Sambalpuri Saree

Sambalpuri Saree is a traditional handwoven Ikkat sari or saree (locally called shadhi) wherein the warp and the weft are tie-dyed before weaving, produced in the Bargarh, Sonepur, Sambalpur and nearby districts of Odisha. Saree being a traditional female garment in the Indian Subcontinent.[1], a strip of unstitched cloth, ranging from four to nine metres in length that is draped over the body in various styles.
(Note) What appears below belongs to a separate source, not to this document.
Approximate values from a learned model

We ran ML-r2SCAN on Sc4RhCu2Zn in R-3m and found that its interband ε2 (0.5 eV) is 81. We ran ML-r2SCAN on Gd$_{7}$Ir$_{2}$Ga$_{2}$ intermetallic in No. 44 and found that its interband ε2 (0.5 eV) is 58. We ran ML-r2SCAN on Mg4Ga2Ni9Sn2 in P3121 and found that its interband ε2 (0.5 eV) is 75. We ran ML-r2SCAN on SrIr$_{2}$ intermetallic in No. 194 and found that its interband ε2 (0.5 eV) is 49. When MoCrIrSi (molybdenum chromium iridium silicide) in No. 216 is calculated with ML-r2SCAN, the interband ε2 (0.5 eV) is 22.7. When BaIrGaIn intermetallic in No. 129 is calculated with ML-r²SCAN+rVV10, the interband ε2 (0.5 eV) is 24.6. We ran ML-r2SCAN on MoMn$_{2}$B$_{6}$ (molybdenum manganese boride) in No. 71 and found that its interband ε2 (0.5 eV) is 43.2. We ran ML-r2SCAN on HfZr$_{2}$GaP (hafnium zirconium gallium phosphide) in No. 25 and found that its interband ε2 (0.5 eV) is 43.3.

Sambalpuri sarees are known for their traditional motifs, like shankha (shell), chakra (wheel), phula (flower) with deep symbolism, but the highpoint of these sarees is traditional craftsmanship of the ‘Bandhakala’, the Tie-dye art reflected in their intricate weaves, also known as Sambalpuri “Ikkat”. In this technique, the threads are first tie-dyed and later woven into a fabric, with entire process taking many weeks. These sarees first became popular outside the state, when later Prime Minister, Indira Gandhi started wearing them, soon in the eighties and nineties, they became a popular across India [2]. To provide protection to the weavers practicing this art, the handloom silk sarees manufactured in Sambalpur and Berhampur (Berhampur Pattu) in Orissa would soon be included in the Government of India’s Geographical Indications (GI) registry.